A year later, the General Assembly passed a law that required law enforcement officials to verify the immigration status of any person arrested, and inform federal authorities if the person is found to be there illegally. Further, it stipulated that any city or town acting as a sanctuary city to illegal immigrants would be ineligible for grant money coming from the state. And it required the commercial driver’s license written test to be given only in English.
In the words of one state legislator: “With the passage of this legislation (we) sent a clear message that illegal immigrants are not welcome in our state, and that they are certainly not welcome to receive public benefits at the cost of (our) taxpayers.”

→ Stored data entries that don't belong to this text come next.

Calculated properties

PbGeSe<sub>3</sub> [P2/m, #10]; rev-vdW-DF2; crystallographic density D<sub>x</sub> 6.809 g/cm3; mean NN distance 2.721 angstrom; cell length a 7.178 angstrom; b-axis length 3.946 angstrom; lattice parameter c 9.077 angstrom; conventional unit-cell parameter β 101.4 °
Ga<sub>7</sub>AlCd<sub>6</sub>Pt<sub>2</sub>Sr<sub>4</sub> [I-42m, #121]; r2SCAN meta-GGA; crystallographic density D<sub>x</sub> 7.065 g/cm3; mean NN distance 2.821 angstrom; cell length a 6.398 angstrom; lattice parameter c 22.16 angstrom; average nearest-neighbor distance around Ga (CN = 4) 2.667 angstrom; average nearest-neighbor distance around Al (CN = 4) 2.749 angstrom
AlPd<sub>5</sub>CuLa<sub>2</sub> [Cm, #8]; r2SCAN meta-GGA; crystallographic density D<sub>x</sub> 8.833 g/cm3; mean NN distance 2.610 angstrom; cell length a 9.828 angstrom; b-axis length 5.795 angstrom; lattice parameter c 5.946 angstrom; conventional unit-cell parameter β 90.89 °
BiNi<sub>2</sub>Hf<sub>2</sub>Sb [C2/m, #12]; r2SCAN+D3(BJ); crystallographic density D<sub>x</sub> 10.54 g/cm3; mean NN distance 2.573 angstrom; cell length a 8.021 angstrom; b-axis length 6.390 angstrom; lattice parameter c 10.65 angstrom; conventional unit-cell parameter β 111.7 °
Li<sub>6</sub>AsPS<sub>2</sub>Se<sub>6</sub> [Cm, #8]; HSE06 hybrid DFT; crystallographic density D<sub>x</sub> 3.163 g/cm3; mean NN distance 2.293 angstrom; cell length a 10.55 angstrom; b-axis length 8.269 angstrom; lattice parameter c 8.249 angstrom; conventional unit-cell parameter β 90.87 °
Zn<sub>3</sub>Hg<sub>2</sub>MgCaS<sub>7</sub> [Cm, #8]; HSE06 hybrid DFT; crystallographic density D<sub>x</sub> 4.502 g/cm3; mean NN distance 2.410 angstrom; cell length a 29.26 angstrom; b-axis length 4.028 angstrom; lattice parameter c 5.650 angstrom; conventional unit-cell parameter β 101.0 °
SnPbBiLaO<sub>6</sub> [R3, #146]; r2SCAN meta-GGA; crystallographic density D<sub>x</sub> 8.186 g/cm3; mean NN distance 2.181 angstrom; cell length a 6.110 angstrom; average nearest-neighbor distance around La (CN = 6) 2.473 angstrom; average nearest-neighbor distance around Bi (CN = 6) 2.406 angstrom
Fr2NiH2F2 [Fmmm]; HSE06 hybrid DFT; crystallographic density D<sub>x</sub> 5.122 g/cm3; mean NN distance 2.084 angstrom; cell length a 8.292 angstrom; b-axis length 8.993 angstrom; lattice parameter c 9.473 angstrom; ⟨d<sub>NN</sub>⟩ for H 1.564 angstrom
Ag4Si2TeSe5 [Cm]; r2SCAN meta-GGA; crystallographic density D<sub>x</sub> 5.439 g/cm3; mean NN distance 2.416 angstrom; cell length a 7.478 angstrom; b-axis length 12.22 angstrom; lattice parameter c 7.474 angstrom; conventional unit-cell parameter β 115.4 °
Ga6PSb4As [C2]; HSE06 hybrid DFT; crystallographic density D<sub>x</sub> 5.323 g/cm3; mean NN distance 2.492 angstrom; cell length a 13.30 angstrom; b-axis length 5.944 angstrom; lattice parameter c 8.415 angstrom; conventional unit-cell parameter β 108.4 °
Zn<sub>2</sub>Mg<sub>3</sub>SSe<sub>4</sub> [C2, #5]; GGA-PBEsol; crystallographic density D<sub>x</sub> 3.838 g/cm3; mean NN distance 2.430 angstrom; cell length a 12.79 angstrom; b-axis length 5.761 angstrom; lattice parameter c 9.093 angstrom; conventional unit-cell parameter β 134.6 °
Zn<sub>3</sub>AuPdNi [I4/mmm, #139]; r2SCAN meta-GGA; crystallographic density D<sub>x</sub> 11.28 g/cm3; mean NN distance 2.600 angstrom; cell length a 3.939 angstrom; lattice parameter c 21.19 angstrom; average nearest-neighbor distance around Au (CN = 13) 2.800 angstrom; average nearest-neighbor distance around Pd (CN = 13) 2.796 angstrom
Li2CdSiTe3Se [Cm]; HSE06 hybrid DFT; crystallographic density D<sub>x</sub> 4.461 g/cm3; mean NN distance 2.489 angstrom; cell length a 8.539 angstrom; b-axis length 8.712 angstrom; lattice parameter c 7.433 angstrom; conventional unit-cell parameter β 124.0 °
ordered Ir<sub>3</sub>Te<sub>1.5</sub>S<sub>0.5</sub> [R3, #146]; r2SCAN meta-GGA; crystallographic density D<sub>x</sub> 13.65 g/cm3; mean NN distance 2.485 angstrom; cell length a 6.475 angstrom; lattice parameter c 15.76 angstrom; average nearest-neighbor distance around Te (CN = 6) 2.634 angstrom; average nearest-neighbor distance around S (CN = 6) 2.454 angstrom
Y<sub>6</sub>C<sub>3</sub>BrCl<sub>5</sub> [Cm, #8]; HSE06+D3; crystallographic density D<sub>x</sub> 4.090 g/cm3; mean NN distance 2.613 angstrom; cell length a 6.406 angstrom; b-axis length 11.10 angstrom; lattice parameter c 9.681 angstrom; conventional unit-cell parameter β 102.8 °
AlGa<sub>2</sub>Ag<sub>3</sub>SeS<sub>5</sub> [P1, #1]; r2SCAN meta-GGA; crystallographic density D<sub>x</sub> 4.610 g/cm3; mean NN distance 2.351 angstrom; cell length a 5.785 angstrom; b-axis length 5.788 angstrom; lattice parameter c 16.20 angstrom; average nearest-neighbor distance around Se (CN = 4) 2.529 angstrom
MoNb<sub>3</sub>Ti<sub>2</sub>Si<sub>2</sub> [C2, #5]; r2SCAN meta-GGA; crystallographic density D<sub>x</sub> 6.921 g/cm3; mean NN distance 2.570 angstrom; cell length a 7.084 angstrom; b-axis length 7.069 angstrom; lattice parameter c 5.046 angstrom; conventional unit-cell parameter β 90.12 °
Au<sub>4</sub>SiGeO<sub>6</sub> [P1, #1]; r2SCAN meta-GGA; crystallographic density D<sub>x</sub> 9.177 g/cm3; lattice parameter c 6.584 angstrom; average nearest-neighbor distance around Si (CN = 4) 1.639 angstrom
Ba3HfTiMnO9 [P3m1]; GGA-PBEsol; crystallographic density D<sub>x</sub> 7.296 g/cm3; mean NN distance 2.120 angstrom; cell length a 5.640 angstrom; lattice parameter c 6.917 angstrom; average nearest-neighbor distance around Hf (CN = 6) 2.069 angstrom; average nearest-neighbor distance around Ti (CN = 6) 1.984 angstrom
FeCrW<sub>2</sub>Mn<sub>12</sub> [Imm2, #44]; GGA-PBEsol; crystallographic density D<sub>x</sub> 10.36 g/cm3; mean NN distance 2.404 angstrom; cell length a 5.714 angstrom; b-axis length 7.969 angstrom; lattice parameter c 7.992 angstrom; average nearest-neighbor distance around Fe (CN = 14) 2.621 angstrom
Zn<sub>6</sub>CuRuCa<sub>2</sub> [C2/m, #12]; r2SCAN meta-GGA; crystallographic density D<sub>x</sub> 5.388 g/cm3; mean NN distance 2.509 angstrom; cell length a 10.79 angstrom; b-axis length 6.253 angstrom; lattice parameter c 6.835 angstrom; conventional unit-cell parameter β 121.6 °
ordered Mo<sub>0.5</sub>W<sub>1.5</sub>S<sub>3</sub> [Pm, #6]; r2SCAN meta-GGA; crystallographic density D<sub>x</sub> 8.358 g/cm3; mean NN distance 2.396 angstrom; cell length a 6.155 angstrom; b-axis length 3.215 angstrom; lattice parameter c 8.647 angstrom; conventional unit-cell parameter β 102.8 °
Cd<sub>8</sub>Te<sub>3</sub>Se<sub>4</sub>S [P3m1, #156]; r2SCAN meta-GGA; crystallographic density D<sub>x</sub> 5.508 g/cm3; mean NN distance 2.657 angstrom; cell length a 8.859 angstrom; lattice parameter c 7.231 angstrom; average nearest-neighbor distance around S (CN = 4) 2.569 angstrom; average nearest-neighbor distance around Te (CN = 4) 2.809 angstrom
Al<sub>4</sub>Ga<sub>2</sub>PdLa [P4/mmm, #123]; r2SCAN meta-GGA; crystallographic density D<sub>x</sub> 5.418 g/cm3; mean NN distance 2.614 angstrom; average nearest-neighbor distance around Pd (CN = 8) 2.555 angstrom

In 2009, those state regulations went even further. A new law ensured that public institutions of higher learning would not award financial aid to individuals who are there illegally.
Said the legislator: “The bill represents another common sense approach to the issue as it ensures taxpayer dollars are not used to subsidize the education of someone who is in our country illegally.”
The legislator is not Russell Pearce.
And the state is not Arizona.
Perhaps you weren’t aware of this state’s stance on immigration because there was no national outrage, no boycotts from cities across the country, no jokes on late-night talk shows, and no president publicly calling the legislation “misguided.”
But what the state of Missouri has done is to quietly and effectively pass immigration laws in its state that the federal government has refused to address.
“I don’t understand why they’re boycotting Arizona,” said Missouri State Rep. Nita Jane Ayres, a Republican who is also the author of the above-mentioned quotes. “The first thing I would sense coming from the folks in Arizona is that they’re frustrated the federal government is not doing anything to protect us from the effects of illegal immigration. Arizona said enough is enough, we have to take some of this into our own hands. In my mind, that’s the way it has to be sometimes.”
Arizona’s controversial new immigration law, which takes effect July 29, is really not that much different than what Missouri has had on the books for a couple years. Where Missouri requires police officers to determine the immigration status of anyone “who is arrested,” Arizona’s goes one step further, requiring police to question anyone during a “lawful stop” if there is “reasonable suspicion” to think they are in this country illegally.
But the “Show Me State” hasn’t suffered anywhere near the backlash that Arizona has endured.
Granted, Missouri doesn’t have near the Hispanic population of Arizona or our proximity to the border. It also doesn’t have politicians as galvanizing as Pearce or Joe Arpaio or any number of our past governors. And, more importantly, Missouri had its ducks in a row when the new laws were passed.
Arizona was in such a rush to do something about illegal immigration, it passed a bill that — in its original form — was vague and poorly worded. As the furor mounted across the country, those questionable phrases were amended or omitted. But, by then, the damage had already been done.
So while Arizona remains the boycott capitol of the United States, Missouri quietly carries on as the best example of a “Show Me You Are Legal State.”